I'm new to Consul and I have created a one Data Center with 2 server nodes. I followed the steps provided in this documentation, https://learn.hashicorp.com/tutorials/consul/deployment-guide?in=consul/datacenter-deploy

The nodes are successfully created, and they both are in sync when I launch a service. Every thing is working fine till this step.

However I face an issue in case where the leader node fails (goes offline). In that case, the follower node DOES NOT automatically assume the role of leader node and Consul as whole becomes inaccessible for the service. Even the follower node stops responding to requests even though it is still running.

Can anyone help me understand what exactly is wrong with my setup and how can I keep my setup still working with the follower node automatically becoming leader node and respond to queries from API Gateway?

The below documentation gives some pointer and talks about fulfilling a 'Quorum' for automatic selection of a leader. I'm not sure if it is applicable in this case of mine?

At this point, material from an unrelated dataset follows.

| formula | symmetry | theory | result |
|---|---|---|---|
| SnS2O6F2 | P21/c, No. 14 | r2SCAN+rVV10 | bulk modulus K 20 GPa |
| InNb3P6O24 | R3, No. 146 | r²SCAN | second-order elastic constant C15 0.5 GPa |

https://learn.hashicorp.com/tutorials/consul/recovery-outage-primary?in=consul/datacenter-operations#outage-event-in-the-primary-datacenter

Edit:

consul.hcl

First Server:

datacenter = "dc1"
data_dir = "D:/Hashicorp/Consul/data"
encrypt = "<key>"
ca_file = "D:/Hashicorp/Consul/certs/consul-agent-ca.pem"
cert_file = "D:/Hashicorp/Consul/certs/dc1-server-consul-0.pem"
key_file = "D:/Hashicorp/Consul/certs/dc1-server-consul-0-key.pem"
verify_incoming = true
verify_outgoing = true
verify_server_hostname = true
retry_join = ["<ip1>", "<ip2>"]

Second Server:

datacenter = "dc1"
data_dir = "D:/Hashicorp/Consul/data"
encrypt = "<key>"
ca_file = "D:/Hashicorp/Consul/certs/consul-agent-ca.pem"
cert_file = "D:/Hashicorp/Consul/certs/dc1-server-consul-1.pem"
key_file = "D:/Hashicorp/Consul/certs/dc1-server-consul-1-key.pem"
verify_incoming = true
verify_outgoing = true
verify_server_hostname = true
retry_join = ["<ip1>", "<ip2>"]

server.hcl:

First Server:

server = true
bootstrap_expect = 2
client_addr = "<ip1>"
ui = true

Second Server:

server = true
bootstrap_expect = 2
client_addr = "<ip2>"
ui = true

Solution

  • The size of the cluster and the ability to form a quorum is absolutely applicable in this case. You will need a minimum of 3 nodes in the cluster in order to tolerate a failure of one node without sacrificing the availability of the cluster.

    I recommend reading Consul's Raft Protocol Overview as well as reviewing the deployment table at the bottom of the page to help understand the failure tolerance provided by using various cluster sizes.